A couple of hours later and a few miles away, our client was struck by a vehicle and suffered catastrophic brain injuries. We sued the vehicle operator for striking her. But we also sued the nursing home and its out-of-state corporate home office for negligence and elder abuse: for failing to provide the necessary staff and for failing to protect her from a known “elopement” problem.

Through our investigation process, we discovered that the corporation had been cutting staffing to increase profits consistently for the past five years. We also uncovered evidence that the nursing home had previously been punished for failing to protect senior citizen “wanderers.”

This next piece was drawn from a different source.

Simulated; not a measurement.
{"property": "segregation of a dopant, solute or vacancy to a planar fault", "host": "AlN", "host_structure": "wurtzite", "fault": "inversion domain boundary of the type IDB* on (1 0 -1 0)", "guest": "B on a site of Al, neutral", "series": ["Guests on sites of Al at the inversion domain boundary of the type IDB* on (1 0 -1 0) in wurtzite AlN"], "definition": "A segregation energy is that of the cell with the guest at a site, less that with it at the reference, 9.0 Å from the fault's middle. A negative one means that the fault binds the guest. The two elements change places across the boundary, and one side is shifted by c/2, so that as built no like atoms bond. The record is for this charge alone, which needn't be the stable one.", "method": "r²SCAN, with plane waves and PAW, in a fixed periodic cell of 336 sites, in which the faults lie 19 Å apart and the guest 9.3 Å from its images. The learned potential PET-MAD, which knows no charge, relaxed 24 starts, with the guest or its neighbours pushed off each site. r²SCAN relaxed every atom, from each ideal site, shaken and without symmetry. The plane waves faded out smoothly about a cutoff of 510 eV, with Gaussian smearing of 0.01 eV, and energies are taken to zero width. The k-mesh was 2×2×1, shifted off Γ. The DFT code's search for lower electronic states ran on each final structure, and included magnetic ones. HSE06 and PBEsol repeated the main sites as single points on r²SCAN's structures, at 480 and 480 eV. The structures were scaled by 1.002 for PBEsol, which brings the pure host to that functional's own volume. There is no spin–orbit coupling, and no vibration or temperature. Neighbours are listed out to 2.30 Å, or to 1.22 times the nearest one's distance if that is more.", "known_errors": "No segregation energy has been checked against a measurement. Wider or longer cells moved ten guests' energies by 0.003 eV (3%) on average, and at most by 0.019. A search with about three times the starts, and harder shakes, changed one of 32 cases drawn at random by over 0.01 eV: an interstitial H, by 0.08. None of those guests had a lone pair.", "segregation_energy_on_the_site_nearest_the_fault's_middle_eV": {"r2SCAN": -0.166, "HSE06": -0.169, "PBEsol": -0.146}, "agreement": "The methods agree on the sign. They span 0.023, or 14% of their mean size.", "sites": [{"height_ang": -0.94, "segregation_energy_eV": {"r2SCAN": -0.166, "HSE06": -0.169, "PBEsol": -0.146}, "r2SCAN": {"without_the_guest": {"neighbours_ang": "2 N at 1.874, 1 N at 1.883, 1 N at 1.921", "bader_charge_e": 2.5}, "neighbours_ang": "1 N at 1.646, 2 N at 1.673, 1 N at 1.678", "move_off_the_site_ang": 0.09, "bader_charge_e": 2.19, "gap_on_a_mesh_that_misses_the_band_edges_eV": 5.55}}, {"height_ang": -1.8, "segregation_energy_eV": {"r2SCAN": -0.091, "HSE06": -0.097, "PBEsol": -0.1}, "r2SCAN": {"without_the_guest": {"neighbours_ang": "2 N at 1.871, 1 N at 1.890, 1 N at 1.896", "bader_charge_e": 2.51}, "neighbours_ang": "1 N at 1.646, 2 N at 1.667, 1 N at 1.686", "move_off_the_site_ang": 0.02, "bader_charge_e": 2.2, "gap_on_a_mesh_that_misses_the_band_edges_eV": 5.55}}, {"height_ang": -3.61, "segregation_energy_eV": {"r2SCAN": 0.0}, "r2SCAN": {"without_the_guest": {"neighbours_ang": "2 N at 1.887, 2 N at 1.895", "bader_charge_e": 2.5}, "neighbours_ang": "1 N at 1.654, 3 N at 1.683", "move_off_the_site_ang": 0.04, "bader_charge_e": 2.18, "gap_on_a_mesh_that_misses_the_band_edges_eV": 5.57}}, {"height_ang": -4.5, "segregation_energy_eV": {"r2SCAN": -0.005}, "r2SCAN": {"without_the_guest": {"neighbours_ang": "3 N at 1.888, 1 N at 1.901", "bader_charge_e": 2.5}, "neighbours_ang": "1 N at 1.661, 1 N at 1.673, 2 N at 1.685", "move_off_the_site_ang": 0.03, "bader_charge_e": 2.18, "gap_on_a_mesh_that_misses_the_band_edges_eV": 5.57}}, {"height_ang": -7.19, "segregation_energy_eV": {"r2SCAN": -0.001}, "r2SCAN": {"without_the_guest": {"neighbours_ang": "3 N at 1.888, 1 N at 1.900", "bader_charge_e": 2.5}, "neighbours_ang": "1 N at 1.659, 1 N at 1.671, 2 N at 1.688", "move_off_the_site_ang": 0.03, "bader_charge_e": 2.18, "gap_on_a_mesh_that_misses_the_band_edges_eV": 5.58}}, {"height_ang": 8.98, "role": "the reference", "stands_at_eV": 0.0, "r2SCAN": {"without_the_guest": {"neighbours_ang": "3 N at 1.888, 1 N at 1.900", "bader_charge_e": 2.5}, "neighbours_ang": "1 N at 1.658, 1 N at 1.671, 2 N at 1.688", "move_off_the_site_ang": 0.03, "bader_charge_e": 2.18, "gap_on_a_mesh_that_misses_the_band_edges_eV": 5.58}}], "relaxation_volume_at_the_reference_from_the_cell's_pressure_r2SCAN_ang3": -10.0, "clean_fault_r2SCAN": {"energy_mJ_per_m2": 245, "expansion_along_the_normal_ang": 0.029, "volume_for_each_site_ang3": 10.42}, "perfect_crystal_r2SCAN": {"space_group": "P6_3mc (186)", "unstrained_cell_to_which_the_indices_refer": {"a_ang": 3.107, "b_ang": 3.107, "c_ang": 4.979, "alpha": 90.0, "beta": 90.0, "gamma": 120.0}, "bulk_modulus_at_fixed_shape_and_sites_GPa": 211, "unstrained_gap_eV": 4.91}, "structures_r2SCAN": {"about": "The atoms are those nearest the guest, in Å from it, with z along the fault's normal.", "cell_ang": [[9.321, 0.0, 0.0], [0.0, 9.958, 0.0], [0.0, 0.0, 37.73]], "at_a_height_of_-0.94_ang": ["B 0.000 0.000 0.000", "N 0.000 -1.646 -0.052", "N -1.373 0.592 -0.751", "N 1.373 0.592 -0.751", "N 0.000 0.231 1.662", "Al 0.000 -1.673 1.825", "Al -1.546 -2.371 -0.859", "Al 1.546 -2.371 -0.859", "Al -1.511 0.061 -2.609", "Al 1.511 0.061 -2.609", "Al -1.506 2.511 -0.811", "Al 1.506 2.511 -0.811", "Al 3.065 0.085 0.011", "Al -3.065 0.085 0.011", "Al -1.533 0.781 2.665", "Al 1.533 0.781 2.665", "N 0.000 3.189 0.019"], "at_the_reference": ["B 0.000 0.000 0.000", "N 0.000 1.658 0.006", "N 0.000 -0.555 -1.576", "N 1.382 -0.556 0.795", "N -1.382 -0.556 0.795", "Al 0.000 2.397 -1.762", "Al 1.536 2.393 0.887", "Al -1.536 2.393 0.887", "Al 0.000 -2.485 -1.734", "Al 1.539 -0.028 -2.615", "Al -1.539 -0.028 -2.615", "Al 1.514 -2.485 0.875", "Al -1.514 -2.485 0.875", "Al 1.512 -0.029 2.644", "Al -1.512 -0.029 2.644", "Al 3.068 -0.031 -0.008", "Al -3.068 -0.031 -0.008", "N 0.000 -3.153 0.008"]}, "run_times": ["r²SCAN relaxation of the perfect crystal, in the DFT code (4 atoms): 10 s on 8 vCPUs (AMD EPYC).", "a search of a boundary's structures on the learned potential PET-MAD (56 atoms): 50 s on 16 vCPUs (AMD EPYC).", "r²SCAN relaxation of a fault, with single points of it and of the perfect crystal, in the DFT code (56 atoms): 285 s on 16 vCPUs (AMD EPYC).", "a search of a guest's sites and forms on the learned potential PET-MAD (336 atoms): 138 s on 16 vCPUs (Intel Xeon).", "r²SCAN runs of the wide cell without a guest, in the DFT code, 2 runs (336 atoms): 42 to 100 s each on 16 vCPUs (AMD EPYC, Intel Xeon).", "r²SCAN relaxation and single point of a guest at one site, in the DFT code, 6 runs (336 atoms): 398 to 827 s each on 16 vCPUs (Intel Xeon).", "HSE06 single points on r²SCAN's structures, in the DFT code (336 atoms): 58 s on one H100.", "PBEsol search for the perfect crystal's volume, in the DFT code (4 atoms): 4 s on 8 vCPUs (AMD EPYC).", "PBEsol single points on r²SCAN's structures, in the DFT code, 3 runs (336 atoms): 133 to 205 s each on 16 vCPUs (Intel Xeon 6975P-C)."]}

The outcome: This tragic case was resolved in confidential mediation, one of the highest settlements in California history. Beyond the huge pain and suffering payment, we sent a message to the worst offenders in the nursing home industry to fix the problem or face the consequences. By the time the case closed, we had 62 banker’s boxes filled with that file.


Vehicle Accident Case Study

Our client was slowly wheeling her shopping cart back to her car at a Safeway outside parking lot. The defendant backed up without looking around, struck her, and she suffered personal injury, including a broken arm and neurological pain.

We proved that had the defendant simply turned his head, he would have seen our client walking behind his car. Instead, the defendant chose not to look in his rearview mirror and ignored a known blind spot. He acted negligently by not backing out slowly and cautiously in a shopping center frequented by thousands of elderly customers from the nearby senior living community.

The outcome: Within six to eight months, the case was resolved through confidential mediation. Our client received a very fair award.


Catastrophic Industrial Accident Case Study

Refineries are dangerous places to work. Injuries and deaths are all too common.

A refinery coworker was putting out small amounts of slag fire. When he turned on the hose to help him extinguish this small fire, valves and backflow preventers failed, and propane gushed out instead of water. A huge fire exploded. Our client suffered significant second- and third-degree burns, broken bones, and psychological trauma.

An oil company with endless amounts of money for defense and some of the toughest defense counsel there are owned the refinery. It took an enormous amount of pulling to get information out of them to prove our case, but we did it.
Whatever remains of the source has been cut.